All of the data below should be returned exactly.

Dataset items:
__________

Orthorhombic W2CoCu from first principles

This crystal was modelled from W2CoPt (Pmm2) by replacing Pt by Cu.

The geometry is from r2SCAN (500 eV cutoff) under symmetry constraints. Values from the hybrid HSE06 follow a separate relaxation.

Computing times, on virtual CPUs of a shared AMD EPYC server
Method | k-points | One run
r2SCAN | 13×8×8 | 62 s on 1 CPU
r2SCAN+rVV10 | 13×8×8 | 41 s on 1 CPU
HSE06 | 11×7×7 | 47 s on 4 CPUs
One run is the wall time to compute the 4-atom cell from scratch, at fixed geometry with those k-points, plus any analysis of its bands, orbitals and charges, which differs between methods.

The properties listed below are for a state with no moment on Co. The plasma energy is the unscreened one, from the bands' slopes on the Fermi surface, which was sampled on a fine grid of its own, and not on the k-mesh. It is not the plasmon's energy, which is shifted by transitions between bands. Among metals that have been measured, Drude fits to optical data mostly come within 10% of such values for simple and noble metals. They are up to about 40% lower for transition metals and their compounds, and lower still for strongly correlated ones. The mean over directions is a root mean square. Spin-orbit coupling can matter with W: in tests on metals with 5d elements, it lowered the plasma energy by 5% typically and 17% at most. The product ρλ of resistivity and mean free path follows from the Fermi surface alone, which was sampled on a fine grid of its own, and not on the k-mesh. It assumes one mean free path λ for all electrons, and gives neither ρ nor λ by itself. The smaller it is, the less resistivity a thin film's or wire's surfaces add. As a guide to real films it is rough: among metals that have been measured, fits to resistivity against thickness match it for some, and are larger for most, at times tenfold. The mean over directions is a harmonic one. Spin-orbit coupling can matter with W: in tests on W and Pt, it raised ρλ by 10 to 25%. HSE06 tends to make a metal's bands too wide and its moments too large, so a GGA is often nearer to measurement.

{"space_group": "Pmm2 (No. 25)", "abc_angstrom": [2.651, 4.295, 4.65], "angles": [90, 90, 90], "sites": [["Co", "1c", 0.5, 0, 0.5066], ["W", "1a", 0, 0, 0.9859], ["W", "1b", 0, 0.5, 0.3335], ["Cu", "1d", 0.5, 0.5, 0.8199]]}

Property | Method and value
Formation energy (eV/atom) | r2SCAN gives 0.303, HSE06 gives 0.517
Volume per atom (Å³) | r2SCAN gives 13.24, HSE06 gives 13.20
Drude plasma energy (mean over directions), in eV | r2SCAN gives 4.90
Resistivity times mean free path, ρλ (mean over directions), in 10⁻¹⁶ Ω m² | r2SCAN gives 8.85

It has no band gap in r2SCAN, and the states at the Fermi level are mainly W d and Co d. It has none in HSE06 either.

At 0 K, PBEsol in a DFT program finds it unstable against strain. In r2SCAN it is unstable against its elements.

__________

*Written answer:*
Orthorhombic W2CoCu from first principles

This crystal was modelled from W2CoPt (Pmm2) by replacing Pt by Cu.

The geometry is from r2SCAN (500 eV cutoff) under symmetry constraints. Values from the hybrid HSE06 follow a separate relaxation.

Computing times, on virtual CPUs of a shared AMD EPYC server
Method | k-points | One run
r2SCAN | 13×8×8 | 62 s on 1 CPU
r2SCAN+rVV10 | 13×8×8 | 41 s on 1 CPU
HSE06 | 11×7×7 | 47 s on 4 CPUs
One run is the wall time to compute the 4-atom cell from scratch, at fixed geometry with those k-points, plus any analysis of its bands, orbitals and charges, which differs between methods.

The properties listed below are for a state with no moment on Co. The plasma energy is the unscreened one, from the bands' slopes on the Fermi surface, which was sampled on a fine grid of its own, and not on the k-mesh. It is not the plasmon's energy, which is shifted by transitions between bands. Among metals that have been measured, Drude fits to optical data mostly come within 10% of such values for simple and noble metals. They are up to about 40% lower for transition metals and their compounds, and lower still for strongly correlated ones. The mean over directions is a root mean square. Spin-orbit coupling can matter with W: in tests on metals with 5d elements, it lowered the plasma energy by 5% typically and 17% at most. The product ρλ of resistivity and mean free path follows from the Fermi surface alone, which was sampled on a fine grid of its own, and not on the k-mesh. It assumes one mean free path λ for all electrons, and gives neither ρ nor λ by itself. The smaller it is, the less resistivity a thin film's or wire's surfaces add. As a guide to real films it is rough: among metals that have been measured, fits to resistivity against thickness match it for some, and are larger for most, at times tenfold. The mean over directions is a harmonic one. Spin-orbit coupling can matter with W: in tests on W and Pt, it raised ρλ by 10 to 25%. HSE06 tends to make a metal's bands too wide and its moments too large, so a GGA is often nearer to measurement.

{"space_group": "Pmm2 (No. 25)", "abc_angstrom": [2.651, 4.295, 4.65], "angles": [90, 90, 90], "sites": [["Co", "1c", 0.5, 0, 0.5066], ["W", "1a", 0, 0, 0.9859], ["W", "1b", 0, 0.5, 0.3335], ["Cu", "1d", 0.5, 0.5, 0.8199]]}

Property | Method and value
Formation energy (eV/atom) | r2SCAN gives 0.303, HSE06 gives 0.517
Volume per atom (Å³) | r2SCAN gives 13.24, HSE06 gives 13.20
Drude plasma energy (mean over directions), in eV | r2SCAN gives 4.90
Resistivity times mean free path, ρλ (mean over directions), in 10⁻¹⁶ Ω m² | r2SCAN gives 8.85

It has no band gap in r2SCAN, and the states at the Fermi level are mainly W d and Co d. It has none in HSE06 either.

At 0 K, PBEsol in a DFT program finds it unstable against strain. In r2SCAN it is unstable against its elements.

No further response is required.